§ DICTIONARY · CONCEPT

Electric potential

The electrostatic potential energy per unit charge at a point. A scalar field measured in volts. V = −∫E·dℓ from a reference point.

§ 01

Definition

Electric potential V is the electrostatic potential energy per unit charge. If you would have to do work W to bring a small positive test charge q from infinity to a point P, then V(P) = W/q. Units: joules per coulomb, called volts. Because work is a scalar (just a number), potential is a scalar field — one real number at every point in space — which is enormously easier to compute with than the vector electric field.

Once you have the potential, you can get the field by differentiation: E = −∇V, the negative gradient. The minus sign means the field points from high potential toward low potential, the same way water flows from high ground to low. Moving a charge around changes its potential energy by qΔV; two points with no potential difference between them do no work on a charge that moves between them, regardless of route.

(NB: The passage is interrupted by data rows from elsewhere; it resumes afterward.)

DFT results

r2SCAN predicts that a-Hf$_{0.54}$Si$_{0.24}$Sr$_{0.11}$Zr$_{0.11}$O$_{1.89}$ (remark: a learned potential made the glass) has a static relative permittivity ε$_r$ of 14.4.
r2SCAN predicts that a-Sn$_{0.52}$In$_{0.38}$Si$_{0.1}$O$_{1.81}$ (remark: a learned potential made the glass) has a static relative permittivity ε$_r$ of 13.7.
r2SCAN gives amorphous Y49Hf28Ta23 oxide (remark: a learned potential made the glass) a static relative permittivity ε$_r$ of 18.4.
r2SCAN predicts that a-Al$_{0.6}$Si$_{0.27}$Ca$_{0.13}$O$_{1.57}$ (remark: a learned potential made the glass) has a static relative permittivity ε$_r$ of 7.75.
r2SCAN gives amorphous Si45Se36Te19 (remark: a learned potential made the glass) a static relative permittivity ε$_r$ of 8.13.
r2SCAN predicts that amorphous Zr52Hf28Ti20 oxide (remark: a learned potential made the glass) has a static relative permittivity ε$_r$ of 22.6.
r2SCAN gives a-Ga$_{0.67}$Zn$_{0.19}$Zr$_{0.14}$O$_{1.475}$ (remark: a learned potential made the glass) a static relative permittivity ε$_r$ of 12.8.
r2SCAN gives a-In$_{0.3}$Mg$_{0.3}$Sn$_{0.24}$W$_{0.16}$O$_{1.71}$ (remark: a learned potential made the glass) a static relative permittivity ε$_r$ of 14.8.
r2SCAN gives a-Hf$_{0.64}$Al$_{0.18}$Zr$_{0.18}$O$_{1.91}$ (remark: a learned potential made the glass) a static relative permittivity ε$_r$ of 20.4.
r2SCAN gives a-HfSrAlSiO$_x$N$_y$ (Hf:Sr:Al:Si = 47:33:10:10, O:N = 70:30) (remark: a learned potential made the glass) a static relative permittivity ε$_r$ of 15.2.
r2SCAN gives a-Sb$_{13}$Si$_{21}$Te$_{66}$ (remark: a learned potential made the glass) a static relative permittivity ε$_r$ of 17.3.
r2SCAN predicts that a-AlHfLaO$_x$N$_y$ (Al:Hf:La = 57:22:21, O:N = 77:23) (remark: a learned potential made the glass) has a static relative permittivity ε$_r$ of 14.9.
DFT results

According to PBEsol, tetragonal SnGeAs₂ [I4̄2d] (with the lattice vectors of ZnGeAs₂) has a mean distance to the nearest neighbour of 2.393 Å and a mean distance from the Sn site to its 4 nearest neighbours of 2.547 Å.
At the r2SCAN+rVV10 level, Sc3Co6AlIn2 [C2/m] shows a formation energy of -0.2 eV per atom.
At the HSE06 level, tetragonal Ba₄Mn₄Sn₃Ge [I4mm] (remark: not the ground state; doubtful) shows a formation energy of -0.5 eV per atom.
At the LDA level, monoclinic NaCdGaTe₃ [Cm] shows a mean electron effective mass of 0.11 electron masses.
According to r2SCAN, CsRb3Na4Se2Te2 [I4mm] has a density of 3.537 g/cm³, a mean distance to the nearest neighbour of 3.227 Å, a lattice constant a of 7.148 Å, a lattice constant c of 16.43 Å, a mean distance from Rb to its 9 nearest neighbours of 3.784 Å and a mean distance from Cs to its 9 nearest neighbours of 3.732 Å.
According to r2SCAN, hexagonal KIO₃ [P6₃] has a volume of 24 Å³ per atom. Experimentally, KIO3 (P1) has a volume of 17.76 Å³/atom (diffraction).
At the PBEsol level, K2SCl6 [Fm-3m] shows a hole mass (harmonic mean over directions) of 1.849 m_e, a shear modulus (Hill average) of 8.85 GPa, a Young's modulus (Hill average) of 22.47 GPa, an elastic constant C11 of 24.91 GPa and an elastic constant C12 of 11.88 GPa.
According to SCAN, tetragonal ZnSnP₂ [P4̄m2] has a volume of 22 Å³ per atom.
According to r2SCAN+D4+SOC, CsAuTe2Se [C2/c] has a mean electron effective mass of 0.86 electron masses.
At the HSE06 level, tetragonal Nb₂TaIr [P4₂/mmc] shows a volume of 17 Å³ per atom.
According to M06-HF, trigonal MgZn₂S₃ [P3m1] has a calculated band gap of 8.5 eV.
According to PBEsol, cubic MgZrIrGa [F4̄3m] has a calculated band gap of 1.0 eV.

DFT results

With DFT (r2SCAN), we obtain for mode I cleavage on (111) in cubic Si in Fd3̄m, No. 227 (fracture between adjacent planes of atoms initially 2.36 Å apart) an areal density of broken bonds of 7.8 per nm² and an elastic stiffness C′_33 (x′_3 along the plane normal) of 208 GPa.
According to r2SCAN, Mn$_{2}$FeGa (space group Fm$\bar{3}$m) has a calculated E$_{gap}$ of 0.0 eV.
According to r2SCAN, the (11$\bar{2}$0) surface of ordered Ca$_{2}$AgIn$_{0.5}$Ga$_{0.5}$ (space group R$\bar{3}$m) (13.0 Å film) has a calculated E$_{gap}$ of 0.0 eV.
Measurements on bulk K2CdSnS4 (monoclinic) find a band gap of 2.2 eV. At the HSE06 level, the (100) surface of K$_{2}$CdSnS$_{4}$ (space group I$\bar{4}$) (18.1 Å film) shows a calculated E$_{gap}$ of 2.9 eV.
In the lab, NaCd4P3 (R-3m) shows a band gap of 1.0 eV (nanostructure, diffuse reflectance). According to sX-LDA, the (11$\bar{2}$0) surface of NaCd$_{4}$P$_{3}$ (space group R$\bar{3}$m) (6.5 Å film) has a calculated E$_{gap}$ of 0.2 eV.
At the HISS level, the (100) surface of CaSc2Pd2 (space group P4/mbm) (11.7 Å film) shows a calculated E$_{gap}$ of 0.0 eV.
At the r2SCAN level, LiBaBiCl6 (space group P312) shows a calculated E$_{gap}$ of 4.4 eV.
According to HLE16, CaMgF$_{4}$ (space group P4/mmm) has a calculated E$_{gap}$ of 8.8 eV.
According to r2SCAN, a (010) film of Ti3Ir2NiIn2Al (about 13 Å thick (on the ordered crystal's own axes), with Ga for the outermost In) has a calculated E$_{gap}$ of 0.0 eV.
At the mBEEF level, a 2D sheet of CuRuBr$_{6}$ (space group C2/m) (1 layer) shows a calculated E$_{gap}$ of 0.5 eV.
According to sX-LDA, NaBeP (space group P4/nmm) has a calculated E$_{gap}$ of 1.8 eV.
At the N12 level, the (110) surface of Ba$_{2}$LuWO$_{6}$ (space group Fm$\bar{3}$m) (11.7 Å film) shows a calculated E$_{gap}$ of 0.0 eV.
At the HSE06 level, a (001)-oriented film of Ir$_{2}$Rh (about 11 Å thick) shows a calculated E$_{gap}$ of 0.0 eV.
According to HSE12s, Lu$_{2}$C$_{3}$N$_{6}$ (space group R32) has a calculated E$_{gap}$ of 5.1 eV.
At the HSE06 level, the (11-20) surface of NiAgCu2 (space group R-3m) (5.2 Å film) shows a calculated E$_{gap}$ of 0.0 eV.
At the HSE06 level, the (100) surface of Ti2Pt2Pd (space group P4/mbm) (10.9 Å film) shows a calculated E$_{gap}$ of 0.0 eV.
According to HSE06, a (001)-oriented film of IrPt (about 8 Å thick) has a calculated E$_{gap}$ of 0.0 eV.
According to PBEsol, V$_{7}$Ru$_{5}$ (space group Cmmm) has a calculated E$_{gap}$ of 0.0 eV.
According to HSE06, GaAlSSe$_{2}$ (space group Cc) has a calculated E$_{gap}$ of 3.2 eV.
According to PBEsol, the (110) surface of NiAl4 (space group I4/mmm) (5.9 Å film) has a calculated E$_{gap}$ of 0.0 eV.
At the AM05 level, a (001)-oriented film of SrPd$_{5}$Bi$_{2}$ (about 12 Å thick (on the ordered crystal's own axes)) shows a calculated E$_{gap}$ of 0.0 eV.
At the WC level, the (100) surface of LaAgCu (space group C2/m) (8.1 Å film) shows a calculated E$_{gap}$ of 0.0 eV.
As measured, NbC (NaCl type, Fm-3m) has a band gap of 0 eV (a metal, no gap). According to OFR2, niobium monocarbide (NbC) (space group P$\bar{6}$m2) has a calculated E$_{gap}$ of 0.0 eV.
According to HSE03, the (110) surface of InSn$_{3}$Se$_{4}$ (space group P4/mmm) (11.8 Å film) has a calculated E$_{gap}$ of 0.0 eV.
At the HSE06 level, the (0001) surface of RhCu$_{3}$Ga$_{3}$ (space group P6$_{3}$/m) (8.2 Å film) shows a calculated E$_{gap}$ of 0.0 eV.
According to HSE06, Ba$_{4}$Zn$_{2}$As$_{2}$BiSb (space group Pm) has a calculated E$_{gap}$ of 0.9 eV.
Experiment gives Ag3AsO4 (P-43n) a band gap of 1.55 eV (powder, diffuse reflectance). At the HSE06 level, Ag3AsO4 (space group R3c) shows a calculated E$_{gap}$ of 1.4 eV.
According to PBEsol, ZrNb$_{3}$Ta$_{2}$Au$_{4}$ (space group Amm2) has a calculated E$_{gap}$ of 0.0 eV.
At the HSE06 level, HfZr$_{2}$MoC$_{4}$ (space group C2/m) shows a calculated E$_{gap}$ of 0.0 eV.
At the HSE06 level, Pt$_{4}$Cu (space group I4/m) shows a calculated E$_{gap}$ of 0.0 eV.
According to TASK, BaSrMgS2Br2 (space group Cmcm) has a calculated E$_{gap}$ of 4.1 eV.
At the HSE12s level, the (100) surface of YZn$_{2}$Ga$_{2}$ (space group P4/nmm) (6.1 Å film) shows a calculated E$_{gap}$ of 0.0 eV.
Experiment gives NiBi (B8_1, P63/mmc) a band gap of 0 eV (a metal, no gap). At the PBEsol+DMFT level, nickel bismuthide (NiBi) (space group Cmcm) shows a calculated E$_{gap}$ of 0.0 eV.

Simulation summary

Crystal, Symmetry, System, Functional, Result
FeSi-type RuSi, "P213, no. 198", "Co-on-Ru substitution (Co_Ru), 1 in 16", r²SCAN, lattice constant a 4.691 Å; mean dopant–neighbour distance over the 13 closest atoms 2.654 Å; atomic volume change ΔΩ/Ω0 -0.924 %
Nb3GaC2, P63/mmc, "Hf substituting for Nb (3-fold site), 1 in 24", r²SCAN, lattice constant a 3.132 Å; unit cell dimension c 18.94 Å; mean dopant–neighbour distance over the 3 closest atoms 2.221 Å; atomic volume change ΔΩ/Ω0 0.506 %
Simulation summary

ωB97M-V with measured sublimation enthalpies gives the reaction Mo((CH3)3CN)2Cl2(g) + chd(g) → Mo(s) + C6H6(g) + 2 CH3C(CH3)NH(g) + C2H4(g) + 2 HCl(g) (chd: 1,3-cyclohexadiene) (remark: this method missed its lab check) a heat of reaction at 298 K (ΔH) of 1.25 eV.
HSE06 (partly with r2SCAN force constants) + T-matrix and Boltzmann transport gives Sn on Si's site in 4H-SiC (P63mc) (4H polytype, hexagonal (h) Si site, neutral, 1e20 defects/cm³) (remark: the same calculation in r2SCAN missed its lab check; from a small supercell, whose images affect the defect strongly) a ⟨τ_ph-def⁻¹⟩ at 2 THz of 1.1 ns⁻¹, a ⟨τ_ph-def⁻¹⟩ at 3 THz of 11 ns⁻¹, a ⟨τ_ph-def⁻¹⟩ at 4 THz of 140 ns⁻¹, a ⟨τ_ph-def⁻¹⟩ at 6 THz of 180 ns⁻¹, a ⟨τ_ph-def⁻¹⟩ at 8 THz of 70 ns⁻¹ and a ⟨τ_ph-def⁻¹⟩ at 12 THz of 68 ns⁻¹.
ωB97M-V/SMD//B3LYP-D4 predicts that the attack of water on Si(OH)₃-OZr(OH)₃ (a cluster representing zirconium silicate) that breaks the Si–O bond in aqueous solution (associative pathway in pure water, 3 extra explicit H2O) (remark: this method missed its lab check; the metal has fewer neighbors than in many solids, so may react far more easily than its film; the metal may hold too few waters; forms with a further bridge, which can be much lower, were left out) has a maximum Gibbs energy rise from the reactants or any minimum to a later transition state at 25 °C of 77.7 kJ/mol and a log10 of the Eyring rate constant per bond (s⁻¹) in pure water at 25 °C of -0.8.
HSE06 on r2SCAN geometries predicts that an O atom (neighbours In at 2.10 Å (which has 5 O), Zn at 2.11 Å (4 O), In at 2.17 Å (6 O), In at 2.25 Å (5 O); 2.44 Å from the defect) at an O vacancy holding two H (charge +1; as two H on metals; the missing O was bonded to 2 In and 1 Zn; nearest metals Zn at 1.8 Å, In at 2.1 Å, In at 2.2 Å, In at 3.2 Å and In at 3.4 Å) in amorphous In-Zn-O with In:Zn = 1:1 (remark: a learned potential made the glass; the structure isn't a minimum in HSE06; this form is never the stable one in HSE06) has a N_s↑ − N_s↓ in the atom's PAW sphere of 0.003 electrons and an atomic p spin population (PAW sphere) of 0.083 electrons.
r²SCAN predicts that interstitial O at the coherent twin boundary on (111) in Ir (Fm-3m) (remark: not checked against measurements) has a segregation energy at the lowest-energy site in the fault (negative = bound) of -0.033 eV.
optB88-vdW//r2SCAN+rVV10 gives the reaction AlCl3 → AlCl2* + Cl* at a full inhibitor layer of (dimethylamino)trimethylsilane (bound by SiMe3(NMe2) → SiC5H14N* + ½ H2; 1.9 per nm²) on clean ruthenium (0001) surface (1.57 nm² supercell) (remark: not checked against measurements; the inhibitors move aside, over an unknown barrier) a ΔE, separated reactants → adsorbed products of -1.85 eV.
r2SCAN+rVV10 gives the reaction Si-O + NH3 → Si-NH2 + H-O of one molecule with one Si-O bond in a-MgSiO₃ (mean of representative bonds, n = 3) (remark: this method missed its lab check on reaction energies; a learned potential made the glass; the search is unsure in glasses with a metal; at some sites the attacked bond doesn't fully break; includes a settling of the glass itself; at some sites it includes a settling of the glass itself) a product-state energy with the free molecule plus empty glass as the zero of energy (negative = more stable) of 1.58 eV.
r2SCAN+rVV10 predicts that a full inhibitor layer of ethanol (bound by EtOH → C2H5O* + ½ H2) on clean tungsten (110) surface (1.48 nm² surface unit cell, packing density 6.7 molecules/nm²) has a work function (WF) of 2.80 eV.
ωB97X-D3(BJ) gives the gas-phase silylation AlCl3 + Si2H6 → Al(SiH3)Cl2 + SiH3Cl an entropy of reaction at 298 K and 1 bar of 22.8 J/(mol K) and a zero-point energy correction to the reaction enthalpy of 0.8 kJ/mol.
RPBE ΔSCF on r2SCAN+rVV10 geometries predicts that a surface Ni atom (bonded to 6 Al and 4 Ni, and to Al of the adsorbate; 0.2 Å below the adsorbate-free surface's top heavy atom; one of 2 alike) beside intact adsorbed AlMe3 on pristine NiAl(110) (coverage = 1.08/nm2) (remark: its lab check passed, but had no case like this) has a Ni 2p3/2 binding energy (referenced to the Fermi level, calibrated to one measured line) of 852.57 eV and a XPS chemical shift of Ni 2p3/2 from the substrate component of -0.30 eV.
B2GP-PLYP-D3(BJ)//ωB97X-D3(BJ) gives dissociative electron capture by gaseous C₅F₁₀O to form the CF₃CFC(O)CF₃⁻ anion and neutral CF₃ (parent molecule: perfluoro(3-methyl-2-butanone)) (remark: not checked against measurements) a thermodynamic energy threshold E_thr at 0 K of 0.02 eV.
r²SCAN predicts that an O atom (neighbours In at 2.09 Å (which has 4 O), In at 2.11 Å (5 O), Zn at 2.16 Å (4 O), In at 2.25 Å (6 O); 3.73 Å from the defect) at an O vacancy holding one H (charge 0; as H on metal; the missing O was bonded to 1 In and 2 Zn; nearest metals Zn at 1.8 Å, Zn at 1.8 Å, In at 2.6 Å, Ga at 3.3 Å and Ga at 3.7 Å) in amorphous In-Ga-Zn oxide (In:Ga:Zn = 1:2:1) (remark: a learned potential made the glass; this form is never the stable one in HSE06) has a N_s↑ − N_s↓ in the atom's PAW sphere of 0.007 electrons and an atomic p spin population (PAW sphere) of 0.063 electrons.
transition-state theory on rev-vdW-DF2//r2SCAN+rVV10 predicts that (benzene)(1,3-cyclohexadiene)ruthenium adsorbed on (3 NH₂ + 1 NH₃) per 4 top Al atoms on AlN(0001) (10 Pa gas pressure, 1.00 nm² cell) (remark: not checked against measurements; the polar slab has an unscreened field) has a log10 θ_mol,eq (fractional, non-reactive) at 250 °C of -9.0.
r2SCAN+rVV10 gives the TiN/o-Hf₀.₅Zr₀.₅O₂/TiN stack in short circuit ((001)-oriented Pca2_1 film, Ti-terminated (111) electrodes) (8 cation planes thick, ordered alloy, rock-salt TiN strained to fit the film, abrupt single-domain model, polarization counted from cubic fluorite, with 1/2 O removed for each outermost cation at its top interface, polarized away from the top interface) (remark: not checked against measurements; the film became distorted at an interface) an internal electric field along the film normal (positive along the polarization) of -3.0 MV/cm.
r2SCAN+rVV10//rev-vdW-DF2 gives hexagonal nickel nitride (remark: not checked against measurements) an enthalpy of formation at 298 K from solid Ni and N₂ gas at 1 bar (harmonic approximation) of -0.002 eV/atom.
r²SCAN gives an O atom (bonded to 1 In, 1 Ga and 1 Zn; 3.30 Å from the defect) at an O vacancy holding one H (charge -1; as H on metal; the missing O was bonded to 2 In and 1 Zn; nearest metals Zn at 1.7 Å, In at 1.7 Å, In at 2.3 Å, Zn at 3.2 Å and In at 3.3 Å) in amorphous InGaZnO4 of low density (5.53 g/cm³) (remark: not checked against measurements; a learned potential made the glass; metals trap two of the electrons, and in HSE06 such forms are almost never as stable as charge +1; without the cell's charged background, about 0.2 eV higher per unit of positive charge; with the core hole its sign may differ) an O 1s XPS binding energy shift (initial-state approximation) referenced to the mean of all O sites in the defect-free film of -0.31 eV and a change in the atom's initial-state O 1s binding energy on introducing the defect of -0.13 eV.
PBEsol + Boltzmann transport with a constant relaxation time predicts that tetragonal KAu₄Sn₂ (I-4c2, tetragonal) (r2SCAN-optimized geometry) (remark: the same calculation in r2SCAN missed its lab check on Hall coefficients for a constant mean free path) has a low-field Hall coefficient R_0 for H ∥ a at T = 295 K of -4.80 ×10⁻¹⁰ m³/C, a normal Hall coefficient at 295 K in a weak magnetic field parallel to c (negative for n-type conduction) of 11.6 ×10⁻¹⁰ m³/C and a directionally averaged low-field Hall coefficient R_0 at T = 295 K of 0.679 ×10⁻¹⁰ m³/C.
r²SCAN predicts that polar orthorhombic HfO₂ (space group Pca2_1) with 12.5% of the cations replaced by Gd and 12.5% by Nb (fully relaxed, one Hf₂₄Gd₄Nb₄O₆₄ special quasirandom structure (SQS), single-domain, x_1 along the long axis and x_3 along P, with P referenced to fluorite) (remark: not checked against measurements) has an e33 of -1.80 C/m², an e31 of -2.70 C/m², an e32 of -1.91 C/m², an e15 of -0.42 C/m² and an e24 of 0.78 C/m².
ωB97M-V//PBE0-D3(BJ) predicts that gaseous PH has an electronic ground-state spin multiplicity of 3.
a collision-limit estimate on r2SCAN-D4//PBE0-D3(BJ) gives the gas-phase reaction PCl2Br → PCl2 + Br (remark: not checked against measurements) a log10(k∞,max/s⁻¹) at 200 °C of -11.5, a log10(k∞,max/s⁻¹) at 300 °C of -6.7 and a log10(k∞,max/s⁻¹) at 400 °C of -3.3.
LDA on r2SCAN+rVV10 geometries predicts that a (100)-cut slab of alpha-PbO₂-type TiO₂ (Pbcn) with 2 cationic layers and vacuum on both sides (indices in the a, b, c = 4.5, 5.5, 4.9 Å setting, adsorbate-free) (remark: not checked against measurements; these methods wrongly put other TiO2 phases below rutile) has a relative energy of the corresponding bulk phase (bulk rutile, P42/mnm, taken as zero) of -28.2 meV per cation.
HSE predicts that near-interfacial V_O in model 2 of an amorphous SiO₂/InGaZnO₄ bilayer, both layers amorphous (interface 2, depth 4.4 Å into a-SiO₂, 2 silicon neighbors) (remark: one site in one model; a metastable level; this method missed its lab check) has a (+1/0) charge transition level above the VBM of amorphous InGaZnO₄ of 0.51 eV, a thermodynamic transition level (+1/0), energy below the conduction band minimum of amorphous InGaZnO₄ of 2.11 eV, a (+1/0) charge transition level above the VBM of amorphous SiO₂ of 1.48 eV and a thermodynamic transition level (+1/0), energy below the conduction band minimum of amorphous SiO₂ of 5.99 eV.
unimolecular rate theory on ωB97M(2)//PBE0-D3(BJ) gives gaseous HiPr-amd (10 Pa in 100 Pa of N2, HiPr-amd: N,N'-diisopropylacetamidine) (remark: the same calculation in ωB97M-V missed its lab check on main-group rates; faster routes may be missing) a log10(total rate constant/s⁻¹) for single-step unimolecular thermal decomposition at 100 °C of -19.7, a log10(total rate constant/s⁻¹) for single-step unimolecular thermal decomposition at 200 °C of -12.8, a log10(total rate constant/s⁻¹) for single-step unimolecular thermal decomposition at 300 °C of -8.3, a log10(total rate constant/s⁻¹) for single-step unimolecular thermal decomposition at 400 °C of -4.7 and a temperature at which the overall one-step unimolecular dissociation rate reaches 0.01 s⁻¹ of 485 °C.
TASK on r2SCAN geometries predicts that crystalline InGaZnO₄ (R3m) containing 7.7×10²⁰ cm⁻³ of substitutional Hf on 6.25% of the Zn positions (Ga/Zn layer-ordered crystal, periodic neutral dopants, pristine r2SCAN cell, no SOC) (remark: not checked against measurements) has a Fermi energy above the conduction band edge for jellium doping of the pure host to the same electron density of 1.341 eV.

DFT results

SevenNet-0+D3(BJ) (machine-learned potential) gives Al₃InP₄S₁₂Se₄ (space group No. 1) a Hill-averaged shear modulus G_H of 10.24 GPa, a Young's modulus (Voigt–Reuss–Hill average) of 27.20 GPa, a ν (Hill average) of 0.328, a longitudinal sound velocity v_l (polycrystalline) of 3.570 km s⁻¹, a transverse elastic wave velocity in the polycrystal of 1.807 km s⁻¹ and a θ_D^el of 213.6 K. r²SCAN predicts that AuCu2GaS4 (space group I-42m) (-2% biaxial strain in the (001) plane) has a mean density of states in a window of roughly ±0.2 eV centred on E_F of 0.643 states/eV per atom, an elastic strain energy of 3.081 meV atom⁻¹ and a mean in-plane stress σ_∥ (positive = tensile) of -1.339 GPa.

{"formula": "spinel CdAl2O4", "sg": "Fd-3m", "xc": "DFT (r2SCAN)", "remark": "doubtful: it includes the strain energy of another functional's geometry", "formation energy [eV per atom]": -2.73, "lab value": "formation enthalpy -1917 kJ/mol, or -2.838 eV/atom (298 K, Kubaschewski's thermochemical tables)"}
{"formula": "BaAl4", "sg": "I4/mmm", "case": "pressurized to 6 GPa", "xc": "PBE+SOC", "calculated band gap [eV]": 0.00}
{"formula": "SnSSe", "sg": "P6_3mc", "case": "+1.5% (0001) biaxial strain, out-of-plane dimension fixed", "xc": "PBE+D3", "lowest optical phonon at the zone centre (negative if imaginary) [cm⁻¹]": 22.35}
{"formula": "W2Mo", "sg": "P-3m1", "case": "+1.5% (0001) biaxial strain, out-of-plane dimension fixed", "xc": "AM05", "density of states within about 0.2 eV of the Fermi level [states/eV per atom]": 0.500, "mean Fermi velocity [10⁵ m/s]": 7.693}
{"formula": "MgCuW2O8", "sg": "P2", "xc": "DFT (PBE)", "volume [Å³ per atom]": 11.3}
{"formula": "SrPbZr2O6", "sg": "I-42m", "xc": "DFT (PBE)", "calculated band gap [eV]": 3.39}
{"formula": "Pd5ZnSe", "sg": "P4/mmm", "xc": "DFT (PBEsol)", "remark": "without LO-TO splitting", "highest zone-center phonon [cm⁻¹]": 231}
{"formula": "PbHg2ZnTe4", "sg": "Pmm2", "xc": "hybrid DFT (HSE06)", "calculated smallest direct gap [eV]": 1.260}
{"formula": "zinc-blende ZnSe", "sg": "F-43m", "case": "+2.4% biaxial strain in the (001) plane", "xc": "DFT (PBEsol)", "calculated smallest direct gap [eV]": 1.036, "lab value": "unstrained ZnSe (F-43m): band gap 2.6 eV (300 K)"}
{"formula": "Pb3Si3WO12", "sg": "R3", "xc": "DFT (PBEsol)", "density [g/cm³]": 5.767, "mean distance to the nearest neighbour [Å]": 1.782, "lattice constant a [Å]": 11.32, "lattice constant c [Å]": 8.425, "mean distance from the Si site to its 4 nearest neighbours [Å]": 1.644}
{"formula": "TiS2", "case": "sheet, on the lattice of VS2", "xc": "DFT (PBEsol)", "remark": "doubtful", "density of states within about 0.2 eV of the Fermi level [states/eV per atom]": 0.309}
{"formula": "Sr2H3I", "sg": "P-3m1", "case": "ε_[1-100] = +1%, uniaxial", "xc": "DFT (LDA)", "hole mass (harmonic mean over directions) [m_e]": 0.265, "energy relative to the unstrained cell [meV/atom]": 0.259, "uniaxial stress, positive in tension [GPa]": 0.592}
{"formula": "Sc2PbHfO6", "sg": "R-3", "case": "at 3 GPa", "xc": "DFT (PBEsol)", "electron effective mass [electron masses]": 0.79}
{"formula": "HfZr2O6", "sg": "P-3m1", "xc": "hybrid DFT (HSE06)", "calculated band gap [eV]": 5.06}
{"formula": "AgCuPdSn", "sg": "R3m", "case": "pressurized to 9 GPa", "xc": "DFT (r2SCAN)", "volume [Å³ per atom]": 15.3}
{"formula": "In2AlP3", "sg": "P3m1", "xc": "GFN1-xTB (tight binding)", "bulk modulus [GPa]": 68}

Only potential differences matter physically. The absolute zero of potential is a convention: in electrostatics problems it is usually set at infinity; in circuits it is usually set at "ground" — a particular chunk of copper arbitrarily declared to be 0 V. This is why the output of a battery is specified as a voltage (a difference) rather than a single potential, and why connecting one terminal of a battery to "ground" and nothing else does nothing — voltage only does work when it drives current through something.